Soon Arab nationalists were also conflating the crusader states with colonialism — with a new twist. The crusader states, after all, had been eradicated by the Mamluks. Thus the crusader states were failed colonies. For the first time in hundreds of years, Arab and Muslim interest in the crusades and crusader states developed, but only because these represented the perfect model and inspiration for the defeat of 20th Century colonial empires. Arab independence movements made generous use of role models from the crusades, particularly Salah al-Din, in order to stress the vulnerability of the West and inevitability of Muslim/Arab victory.

Statue of Saladin in modern Damascus
By the mid-20th century, Colonialism was out of favor in the West as well. In the post-Colonial era, Colonialism had become THE great evil. It was blamed for poverty, injustice, dictatorships, corruption and all other difficulties confronting former colonials states, particularly in Africa. Yet by now, the habit of viewing the crusader states as early or proto-colonial adventures had become so ingrained that no one bothered to question the model or seriously examine the assumption.


The apogee of this trend was reached in the late 20th century when the Israeli historian Joshua Prawer propagated an extreme position which drew parallels between the Franks in Outremer and white elites in South Africa. He did not shy from alleging that the Franks in Outremer engaged in what he called “apartheid.” Frankish society in the Holy Land was depicted as a decadent urban elite, collecting rents from oppressed native farmers. Allegedly, the Franks were afraid to venture into the hostile environment of the countryside, not only because of an “ever-present” Saracen threat but also because they were hated by their own tenants and subjects.




Prawer’s thesis, however, has been almost completely discredited by more recent research, particularly meticulous studies and archaeological surveys conducted by the Hebrew University of Jerusalem. This research revealed that Frankish rural settlement was much more widespread than had been previously assumed ― without evidence. The Franks, the survey proved, built large numbers of smaller towns and villages, often without walls or fortifications of any kind ― a clear indication that they did not feel threatened as historians hypothesized.

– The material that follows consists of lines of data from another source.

Estimates from a network trained on simulations for possibly hypothetical materials (not simulated directly)

Formula & Space group & Method & Remark & Result \\
\hline
amorphous Al62Si38 & - & ML-r2SCAN & a learned potential made the glass; the modulus is about 15% above a fully relaxed glass's & elastic modulus (E) 89 GPa \\
Y2SrH4O2 & I4/mmm, no. 139 & ML-r2SCAN, averaged at 300 K, over all directions & - & mean hole effective mass m_h* 0.4 mₑ \\
PtGe2(101) covered by KCuO2(010) & - & ML-r2SCAN+rVV10 & this method failed a lab check & work of separation W_sep 0.4 J m-2 \\
Fd-3m La2Zr2O7(110) on R-3m ScAlCO(01-12) & - & ML-r2SCAN+rVV10 with HSE06 band edges & - & valence band offset ΔE_v (positive if lower in ScAlCO) -3.7 eV \\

A fitted model's guesses (not calculations).

[ML-r²SCAN] Gd (space group Fm-3m), dilute Mo solute: heat of solution from its element = 1.46 eV
[ML-r²SCAN] Sn (space group I41/amd), dilute Au solute: heat of solution from its element = 0.14 eV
Output of a DFT surrogate for possibly hypothetical materials (not first-principles results)

PtBi2IrO8 (Cmmm); ML-r2SCAN meta-GGA; cohesive energy 4.18 eV/atom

# Values estimated by a neural network for real and hypothetical materials

Q: What does ML-r2SCAN give for Zr5RuPt4 (space group P4/mmm)?
A: The single-crystal elastic constant C44 is 45.4 GPa.

Task: estimate the ML-r2SCAN result for orthorhombic Mn₂Ni₃Al (space group Cmmm).
Answer: single-crystal elastic constant C44 121.6 GPa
ML-r2SCAN gives TaMnCoGa in F-43m a static permittivity of 58.5.
ML-r2SCAN predicts that BiFeO3 in R-3 has a static permittivity of 19.0.
ML-r2SCAN gives Na4Al4Ge12Si7 in I-43m a static permittivity of 20.1.
ML-r2SCAN+U, with HSE06's ε∞ gives FePO4 in Cmcm a static permittivity of 12.5.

amorphous Al70Y23Sc7 oxynitride with 29% N / ML-r2SCAN+rVV10 (remark: a learned potential made the glass) / Young's modulus: 147 GPa
amorphous Li67Ca25Hf8 oxide / ML-r2SCAN+rVV10 (remark: a learned potential made the glass) / Young's modulus: 76 GPa
non-crystalline boron-carbon-hydrogen (56 at.% B, 39 at.% C and 5 at.% H, mass density 2.197 g cm⁻³) / ML-r2SCAN+rVV10 (remark: a learned potential made the glass) / Young's modulus: 265 GPa
non-crystalline Sn$_{0.48}$Zn$_{0.31}$In$_{0.13}$Hf$_{0.08}$O$_{1.63}$ / ML-r2SCAN+rVV10 (remark: a learned potential made the glass) / Young's modulus: 120 GPa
# A fitted model's guesses for known or invented materials (not simulated directly)

[ML-DFT (r2SCAN)] Ca2HfO4 (No. 9): F_vib(200 K) = 48.0 meV/atom
[ML-DFT (r2SCAN)] FeVSi2O6 (No. 33): F_vib(200 K) = 80.4 meV/atom
[ML-DFT (r2SCAN)] SrBe3(CO3)4 (R-3): F_vib(200 K) = 112.4 meV/atom
[ML-r2SCAN+rVV10] Sb (P3121): F_vib(200 K) = -21.2 meV/atom
[ML-DFT (r2SCAN)] KMgNbO4 (No. 8): F_vib(200 K) = 50.9 meV/atom
[ML-r2SCAN+U] Na6MnF8 (No. 225): F_vib(200 K) = 28.2 meV/atom
[ML-DFT (r2SCAN)] ZrBIn2 (No. 129): F_vib(200 K) = 17.2 meV/atom
[ML-DFT (r2SCAN)] Zn2V2O7 (P-1): F_vib(200 K) = 59.4 meV/atom
[ML-DFT (r2SCAN)] Pr3Sc3S6N2 (No. 15): F_vib(200 K) = 26.0 meV/atom
[ML-r2SCAN+rVV10] zirconyl fluoride (ZrOF2) (No. 4): F_vib(200 K) = 51.2 meV/atom
[ML-r2SCAN+U] manganese orthogermanate (Mn2GeO4) (No. 55): F_vib(200 K) = 56.3 meV/atom
[ML-r2SCAN+U] CaCoNb2O7 (No. 2): F_vib(200 K) = 56.6 meV/atom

# Values estimated by a neural network for materials that may not exist (not first-principles results)

| Compound | Space group | System | Theory | Remark | Result |
|---|---|---|---|---|---|
| a-Al₀.₄₂La₀.₃₅Bi₀.₁₄Zr₀.₀₉O₁.₅₄₅ | - | - | ML-r2SCAN with HSE06's shift | a learned potential made the glass; this method failed a lab check | predicted band gap energy by the Tauc method 4.2 eV |
| Pb₇MoSn₁₂Co₂Se₁₆ | Fmm2, orthorhombic | (010) surface plane | ML-r2SCAN+rVV10 | - | E_surf 0.4 J/m² |
| NiBe4Ga | F-43m | (110) surface | ML-r²SCAN | - | work function 4.6 eV |
| Pt(001) on GeO2(0001) (quartz structure) | - | - | ML-r2SCAN+rVV10 with HSE06 band edges | - | Schottky barrier Φn 1.0 eV |
| β-Ga₂O₃/β-(Al₀.₆₂₅Ga₀.₃₇₅)₂O₃ heterostructure, coherently strained to (010)-oriented β-LuScO₃ | - | - | an ML model of a dielectric-dependent hybrid + SOC | this method failed a lab check | CBO (β-Al₁.₂₅Ga₀.₇₅O₃ − β-Ga₂O₃) 1.3 eV |
| β-(Al₀.₆₂₅Ga₀.₃₇₅)₂O₃/β-Al₀.₅In₀.₂₅Ga₁.₂₅O₃ heterostructure, coherently strained to (010)-oriented β-Al₁.₂₅In₀.₂₅Ga₀.₅O₃ | - | - | an ML model of a dielectric-dependent hybrid + SOC | this method failed a lab check | CBO (β-Al₀.₅In₀.₂₅Ga₁.₂₅O₃ − β-Al₁.₂₅Ga₀.₇₅O₃) -1.1 eV |
| Sc4GaO7 | P4/m | O migration by the vacancy mechanism, charge: -2, path: the easiest | ML-r2SCAN+U on a learned potential's paths | - | migration barrier Em 0.9 eV |
| Ca3SnO | Pm-3m | interstitial H | ML-r2SCAN with HSE06 band edges | further charges may be stable | acceptor ionization energy (0/-) 0.2 eV |
| Al(111) on a Cr₃Si(100) substrate | - | - | ML-r2SCAN+rVV10 | this method failed a lab check | ideal work of separation (W_sep) 3.7 J/m² |
| HfGa₃/Si(111) metal-semiconductor junction | - | - | ML-r²SCAN | - | interfacial energy γ 1.0 J/m² |
| a-Pb₀.₆₇Si₀.₂Bi₀.₁₃O₁.₂₆₅ | - | - | ML-r2SCAN+rVV10 | a learned potential made the glass | Young modulus 35 GPa |
| Pt₉Hf₂Mg | P-3m1, trigonal | - | ML-r²SCAN | - | formation energy per atom -0.9 eV per atom |
| Nb(110) bonded to KBr(110) | - | - | ML-r2SCAN+rVV10 | this method failed a lab check | separation work 0.5 J/m² |
| AuAg₃SeS | I2₁3, cubic | silver on the gold site, under the most favorable growth conditions for the defect | ML-r2SCAN with HSE06 band edges | further charges may be stable | formation energy for EF in the middle of the band gap 0.1 eV |
| BeLaCsTe₃ | Cmcm, orthorhombic | - | ML-r2SCAN+rVV10 | - | effective hole mass 0.7 m_0 |
| In(001)/1L-InSe | - | - | ML-r2SCAN+rVV10 with HSE06 band edges | this method failed a lab check | Schottky barrier Φn 0.1 eV |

Properties predicted by machine learning for known or invented materials

crystal	space group	method	result
YRuGa2	P21/m	ML-r2SCAN meta-GGA	ε2 at 633 nm 20.3
Ca4Ga2As3AuS7	R-3	ML-r2SCAN+rVV10	DFT+SOC formation energy -1.32 eV atom⁻¹
Fr2HgPdCl6	I4/mmm	ML-r2SCAN+rVV10 shifted to the HSE06 gap	zero-frequency electronic birefringence Δn(0) 0.32
Li4Tl8In3Sb3O18	C2/c	ML-r2SCAN shifted to the HSE06 gap	refractive index in the long-wavelength limit 2.30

compound; symmetry; theory; electrical resistivity at 300 K [micro-ohm cm]
SrNiGe3; I4mm; ML-r2SCAN meta-GGA; 19.5
Mg4Ag5; P63/mcm; ML-r2SCAN meta-GGA; 6.1
Ti10VC6N5; P6/mmm; ML-r2SCAN meta-GGA; 38.3
LaZr2Ir2; I4/mmm; ML-r2SCAN meta-GGA; 40.5
Pt8Si3; Pm-3m; ML-GGA-PBEsol; 44.8
Eu3Dy2Si3; Fmm2; ML-GGA-PBEsol; 119
NaHf7Sn7Rh14Pb3; Fm-3m; ML-GGA-PBEsol; 82
Sn8Sb5Pt35; P-3; ML-PBEsol with spin–orbit coupling; 58
Y3Hf2Se3; P4/nmm; ML-r2SCAN meta-GGA; 49
Hf4Zr3Ti8P3Se6; P63/mmc; ML-r2SCAN meta-GGA; 89
Fe4P3; C2/m; ML-r2SCAN meta-GGA; 93
Sr4In3Si4PdN4; R3; ML-r2SCAN meta-GGA; 49
AlZr2B2N2; R-3m; ML-GGA-PBEsol; 19.0
Sc2V4Si3C3; P2; ML-r2SCAN meta-GGA; 66
Ti4MnSi6; P-6m2; ML-r2SCAN meta-GGA; 61
Ta13V13Fe4; P-1; ML-r2SCAN meta-GGA; 66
Estimates, from a fitted model

Columns: ML-estimated ΔH_f [eV/atom]; ML-estimated volume per atom [Å³ per atom]; ML-estimated highest phonon frequency [cm⁻¹]; ML-estimated elastic modulus [GPa]; ML-estimated isotropic shear modulus [gigapascals]
MgPbO3: -1.82 12.03 597 173 67
Te0.9Se0.1: -0.03 32.7 165 41.1 15.5
Hf0.95Zr0.05O0.935: -2.81 12.57 548 290 119
CsAg9Te5: -0.25 25.7 172 32.7 12.3
TbOF: -4.21 13.45 495 181 70
MnH2: -0.12 7.64 1483 112 45.2
NbSiAs4: -0.41 18.27 403 192 81
Ge5Si4: -0.04 21.4 450 140 59
LuSi3: -0.38 16.70 386 153 60
Ge3W5: 0.03 15.02 310 284 107
Ba8Cd2As2Pt2O19: -2.28 16.16 755 98 37.6
TiGe3Te3S2: -0.48 24.3 330 49.7 19.7
Te0.995O0.005: -0.03 34.1 162 43.0 16.5
H2MgBr2O: -1.49 17.50 2175 32.2 13.0
Ag3P: 0.03 17.45 259 71 25.1
Si2Ru3: -0.48 13.06 449 270 101
Mn2Cu5: 0.00 12.78 267 131 49.0
Ca3B6O11F2: -3.12 10.37 1476 126 52
P21/m TbP5: -0.65 20.3 498 92 37.8
AlTl3S3: -0.69 26.9 448 24.8 9.7
PdF: -0.97 13.52 395 65 24.2
Ti2O5: -3.02 11.29 891 200 76
YPd: -0.86 21.6 128 85 30.9
EuCoO2.7306Se0.2374: -2.33 12.12 624 153 58
TmRu: -0.49 18.62 184 136 53
Ag3AsF8: -1.74 14.15 616 26.9 10.2
Pnma Dy4Ti: -0.03 28.4 162 62 24.1
Li7Ce2C3Se3N7: -1.02 15.21 1707 64 25.0
ErF10MgPdRb: -3.07 14.37 667 68 26.6
Ir0.134Rh0.536S2: -0.50 16.51 474 173 72
BiTeF: -1.13 25.6 228 34.4 13.3
LaCu: -0.15 24.4 126 39.8 14.5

crystal; symmetry; theory; remark; highest zone-center phonon [cm-1]
Ti2V5W5Cd6; Cmcm; ML-DFT-r2SCAN; without LO-TO splitting; 339
Ag2BeSnS4; I-42m; ML-DFT-r2SCAN; without LO-TO splitting; 523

ML-HSE06 predicts that ZnCu3O4 in I4/mmm, no. 139 has an estimated band gap of 2.3 eV. ML-r2SCAN+rVV10 with HSE06 band edges gives P63/mmc C(0001) on I-42d AgAlSe2(110) (remark: this method failed a lab check) an electron barrier of 0.5 eV. ML-r2SCAN+rVV10 predicts that amorphous SiPON (26.9 at.% Si, 11.5 at.% P, 19.7 at.% O and 41.9 at.% N) (remark: a learned potential made the glass) has a Young's modulus of 186 GPa. ML-r2SCAN+rVV10 predicts that amorphous silicon titanium oxide (Si0.55Ti0.45O2) (remark: a learned potential made the glass) has a density of 2.8 g/cm³.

| Formula | Theory | Remark | Static dielectric constant |
|---|---|---|---|
| amorphous Bi56H15N29 (2.864 g/cc) | ML-DFT-r2SCAN | a learned potential made the glass | 23.4 |
| amorphous Ge63Li30Si7 oxide | ML-DFT-r2SCAN | a learned potential made the glass | 7.7 |
| amorphous Sn52Ti30Cu18 oxide | ML-DFT-r2SCAN | a learned potential made the glass | 17.7 |
| amorphous Ge28Sb4Se68 | ML-DFT-r2SCAN | a learned potential made the glass | 8.9 |
| amorphous Si75N25 oxide | ML-DFT-r2SCAN | a learned potential made the glass | 4.41 |
| amorphous Ti0.66Nb0.28Sr0.06O2.08 | ML-DFT-r2SCAN | a learned potential made the glass | 28.5 |
| amorphous Ge14O21Sb5Se60 | ML-DFT-r2SCAN | a learned potential made the glass | 9.3 |
| amorphous Si0.75Y0.16P0.09O1.965 | ML-DFT-r2SCAN | a learned potential made the glass | 5.44 |
| amorphous Si0.69Y0.21B0.1OxNy (N/(N+O) = 0.2) | ML-DFT-r2SCAN | a learned potential made the glass | 7.5 |
| amorphous Si–B–N–H (27 at.% Si, 15 at.% B, 47 at.% N and 11 at.% H, 1.951 g/cc) | ML-DFT-r2SCAN | a learned potential made the glass | 5.46 |
| amorphous Hf0.8Si0.11Ti0.07Ta0.02O2.01 | ML-DFT-r2SCAN | a learned potential made the glass | 17.3 |
| amorphous Si12In17Te71 | ML-DFT-r2SCAN | a learned potential made the glass | 20.1 |
| amorphous Sn40Zn34Ga16Hf10 oxide | ML-DFT-r2SCAN | a learned potential made the glass | 14.7 |
| amorphous Al63Mo22B15 oxide | ML-DFT-r2SCAN | a learned potential made the glass | 9.0 |
| amorphous Sb95H5 at 2.188 g/cm³ | ML-DFT-r2SCAN | a learned potential made the glass | 27.6 |
| amorphous Ta68La32 oxynitride with 13% N | ML-DFT-r2SCAN | a learned potential made the glass | 21.8 |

Output of a DFT surrogate:

At the ML-r2SCAN level, Ba2Sb2O2Se3 (C2/m) (remark: without LO-TO splitting) shows a top zone-centre optical mode of 620 cm⁻¹.
At the ML-DD-RSH-CAM level, a Ta$_\text{Mg}$ center in monoclinic Mg$_2$Ta$_2$O$_7$ (C2/m, No. 12) (remark: further charges may be stable) shows an acceptor ionization energy (0/−) of 6.3 eV.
# Approximate values from a learned model for possibly hypothetical materials (not first-principles results)

With ML-GW (G₀W₀@r2SCAN), we obtain for C14H14N6O (Cc) a predicted energy gap of 5.3 eV.

With ML-r2SCAN, we obtain for KScVOS2 (P-1) a predicted energy gap of 1.0 eV.

With ML-r2SCAN+rVV10 with HSE06 band edges, we obtain for the CoSi2(110)/TiO2(101) (I4_1/amd) interface (remark: this method failed a lab check) an n-type SBH of 0.2 eV.

Calculations on Ba4Am2ZrTiO12 (P41) with ML-HSE06 yield an ε_inf of 4.7.

With ML-r2SCAN with HSE06 band edges, we obtain for N incorporated on the Te sublattice (NTe) in Ba4Nb2TeO12 (R3m) (remark: further charges may be stable) a (0/1-) level relative to the valence band maximum of 1.6 eV.

With ML-r2SCAN+rVV10, we obtain for gallium-indium-tellurium-sulfur glass (11 at.% Ga, 7 at.% In, 78 at.% Te and 4 at.% S) (remark: a learned potential made the glass) a density ρ of 5.6 g/cm³.

With ML-HSE06, we obtain for a (10-12) slab of Ba2CrNbO6 (P6_3/mmc) (from the bulk band edges) an IP of 6.0 eV.

With ML-r2SCAN+rVV10 with HSE06 band edges, we obtain for P-6m2 MoP(10-10) on I4/mmm Sr4P2O(101), fit 3 (remark: this method failed a lab check) an n-type SBH of 1.0 eV.

With ML-r2SCAN+rVV10 with HSE06 band edges, we obtain for a tetragonal PbTiO3(100)/SnO2(110) heterostructure a valence-band offset (film minus the substrate) of 1.5 eV.

Calculations on BiOF(001) with an InTe(100) overlayer with ML-r2SCAN+rVV10 (remark: this method failed a lab check) yield a separation work of 0.4 J m⁻².

With ML-r2SCAN, we obtain for Te27.3Mg9.1O63.6 glass (remark: a learned potential made the glass) a predicted energy gap including band tails of 2.4 eV.

With ML-r2SCAN, we obtain for MgGa2 on InP(001) an interfacial energy γ of 0.3 J m⁻².

Calculations on Pt2AuZn (Pmc21) with ML-r2SCAN yield an enthalpy of formation of -0.3 eV atom⁻¹.

Calculations on the amorphous Al2O3/crystalline PdTiC2 interface with ML-r2SCAN (remark: a learned potential made the glass; this method failed a lab check) yield an EWF of 4.4 eV.

With ML-r2SCAN, we obtain for the amorphous Al2O3/crystalline Zr3NbC4 interface (remark: a learned potential made the glass) a work of separation with slabs frozen at the interface geometry of 1.4 J m⁻².

With an ML model of the study of adsorption in HSE06 (starting from r2SCAN's structures), we obtain for the (11-20) surface of Th3Ni3Bi4 (R3m) an Ead of H using HSE06 of -0.7 eV.

Calculations on Ba5Ge2N6 (P-1) with ML-HSE06 yield a predicted energy gap of 2.2 eV.

Calculations on Mn2InO4 (P4/m) with ML-r2SCAN+U yield a conduction-band effective mass of 0.7 mₑ.

Calculations on KY3F10-type KYb3F10 with ML-r2SCAN yield an ε_inf of 2.5.

With ML-r2SCAN, we obtain for HfNb2ZnGa (Pm) a G-modulus of 68 GPa.

With ML-r2SCAN, we obtain for a (101) slab of CsPtIn6 (P4/mmm) an E_vac − EF of 2.9 eV.

With ML-r2SCAN+U, we obtain for Al2GaAsO6 (C2) an enthalpy of formation of -2.5 eV atom⁻¹.

With ML-r2SCAN, we obtain for amorphous Te89Pb11 oxide (remark: a learned potential made the glass) a low-frequency dielectric constant of 24.

With ML-r2SCAN, we obtain for Sc2Rh5InB2 (P4/mbm) an intrinsic resistivity at 300 K of 27 μΩ cm.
At the ML-r2SCAN level, the (041) face of PaSn₂O₂P₃ (Cmcm) shows a surface formation energy of 0.41 J m-2. According to ML-r2SCAN+rVV10, Rb₂TiCl₆ (Ia3̄d) (at a temperature of 300 K) has a lattice contribution to thermal conductivity in the isotopically pure limit of 0.66 W/(m K). According to ML-r2SCAN+rVV10, the ML MoSe₂/Pb (100) interface has an unrelaxed work of separation W_sep of 0.38 J m-2. According to ML-r2SCAN, Mg₃Hf₂In₃ (P4/mmm) has a free-carrier plasma frequency of 4.25 eV. According to ML-r2SCAN+rVV10 with HSE06 band edges, Ce(001) on ScPO4(100) (zircon structure) has an n-type Schottky barrier of 1.38 eV. At the ML-r2SCAN with HSE06 band edges level, As on Ca's site in Ca2ZnTeO6 (P21/c) (remark: further charges may be stable) shows an E(0/+) - E_VBM of 3.58 eV. At the ML-r2SCAN+rVV10 level, two-layer Sb₂SSe₂ (remark: this method failed a lab check) shows a W_sep of 0.300 J m-2. According to ML-r2SCAN, the (101) face of IrCoGe₂ (I4/mmm) has a surface formation energy of 1.28 J m-2. At the ML-r2SCAN+rVV10 level, a-Sb₀.₂₂Te₀.₆₅S₀.₁₃ (remark: a learned potential made the glass) shows a mass per unit volume of 5.54 g/cm3. According to ML-r2SCAN+rVV10, a-ZrHfMgOxNy (Zr:Hf:Mg = 63:28:9, O:N = 95:5) (remark: a learned potential made the glass) has a tensile modulus of 143 GPa. At the ML-r2SCAN+rVV10 level, C₂₆H₂₆Cl₄P₂W (P1̄) shows an effective mass of a hole (m*_h) of 18.6 m0. According to ML-r2SCAN+rVV10 with HSE06 band edges, Sb(0001) on ZrO2(110) (polar orthorhombic hafnia structure) has an n-type Schottky barrier of 2.85 eV. At the ML-HSE06 level, Ba7PbMn6O20 (Cm) shows an estimated bandgap of 3.32 eV. According to ML-r2SCAN with HSE06 band edges, the 3C-SiC (100)/Ru₂B₃ interface (remark: this method failed a lab check) has an n-type Schottky barrier of 0.59 eV. At the ML-HSE06 level, Mg on Ga's site in Ga2SbAs (I-42d) (remark: further charges may be stable) shows an E(−/0) - E_VBM of 0.01 eV. At the ML-GW (G0W0 from r2SCAN) level, MgY₂O₄ (P2₁/c) shows an estimated bandgap of 6.50 eV. At the ML-r2SCAN with HSE06's shift level, a-In₀.₁₆Ge₀.₁₉Sb₀.₁₆Te₀.₄₉ (remark: a learned potential made the glass; this method failed a lab check) shows an estimated optical gap E_opt from Tauc extrapolation of 0.44 eV. According to ML-r2SCAN+rVV10, the Sn-terminated SrSnO₃ (010)–Cu (001) interface (remark: this method failed a lab check) has an ideal work of separation of 1.74 J m-2. At the ML-r2SCAN+rVV10 level, the (111) surface of YSc6Se8 (Fm-3m) shows a work function Φ of 3.67 eV. At the ML-r2SCAN level, K₅Pb₂F₁₃ (C2/m) shows an estimated bandgap of 3.87 eV. At the ML-r2SCAN level, Sr₄Ca₂Y₃Nb₃N₁₂ (P1̄) shows a CBM effective mass of 0.83 m0. According to ML-r2SCAN, Y5PtAu4 (P4/mmm) has a heat of formation of -0.98 eV/atom. At the ML-r2SCAN level, the (312̄) face of Ti₃CoSi₂C (Cm) shows a work function Φ of 4.29 eV. At the ML-r2SCAN level, Ac4P3Se (Cmmm) shows a heat of formation of -1.94 eV/atom.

According to ML-r2SCAN+U, Ba2FeAs2O6 [C2/m] (remark: without LO-TO splitting) has an ω_max(Γ) of 759 cm^-1.
According to ML-r2SCAN, La2Zn3Cu7Si7 [Pbcn] (remark: without LO-TO splitting) has an ω_max(Γ) of 396 cm^-1.
According to ML-r2SCAN+rVV10, K2SnAs2 [Ibam] (remark: without LO-TO splitting) has an ω_max(Γ) of 233 cm^-1.
According to ML-PBEsol, SrGa3AlThN6 [P1] (remark: without LO-TO splitting) has an ω_max(Γ) of 758 cm^-1.
According to ML-r2SCAN+U, K11MnCo3C2O18 [R-3m] (remark: without LO-TO splitting) has an ω_max(Γ) of 1236 cm^-1.
According to ML-r2SCAN, Rb2AgAlP2 [Cmce] (remark: without LO-TO splitting) has an ω_max(Γ) of 405 cm^-1.
According to ML-PBEsol+U, Y4MgCr3O12 [P-1] (remark: without LO-TO splitting) has an ω_max(Γ) of 683 cm^-1.
According to ML-PBE0, LaZrSbS6 [P312] (remark: without LO-TO splitting) has an ω_max(Γ) of 337 cm^-1.
According to ML-r2SCAN, SrMg2RuH8 [P-3m1] (remark: without LO-TO splitting) has an ω_max(Γ) of 1933 cm^-1.
According to ML-r2SCAN, Ca2NbN3 [P-42m] (remark: without LO-TO splitting) has an ω_max(Γ) of 836 cm^-1.
At the ML-r2SCAN level, GaNb3O9 [C2/c] (remark: without LO-TO splitting) shows an ω_max(Γ) of 990 cm^-1.
According to ML-r2SCAN, BiPoNbO6 [P4_2nm] (remark: without LO-TO splitting) has an ω_max(Γ) of 754 cm^-1.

Learned estimates of DFT results for known or invented materials (not first-principles results):

| compound | symmetry | theory | result |
|---|---|---|---|
| tetragonal FeAuRh₄ | P4/mmm | an ML model of the bands' velocities (r2SCAN, with PBEsol's spin-orbit correction) | r2SCAN plasma frequency 4.88 eV |
| tetragonal Sr₂RhAu₄Al₃ | P4̄m2 | ML-DFT (r2SCAN) | unscreened plasma frequency 4.17 eV |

In contrast to the assumptions of earlier historians, the backbone of the Frankish army was composed of rural knights, who drew their income from agriculture not urban “money fiefs.” The knights of Outremer, far from being the decadent pro-Colonial, city-dwellers of legend, were countrymen and farmers, just as they were in Western Europe. Equally significant, the Frankish settlers did not displace the local inhabitants, expelling them from their land and houses. They did not deprive them of either their land or their status. On the contrary, the documentary evidence proves that the Franks were punctilious in recording and respecting the rights of the Syrian inhabitants. Rather than displacing the locals, they built villages and towns in previously unsettled areas or, more commonly, built beside existing towns. Far from exploiting the natives as in 19th and 20th-century colonialism, the Franks co-existed in harmony with the native population.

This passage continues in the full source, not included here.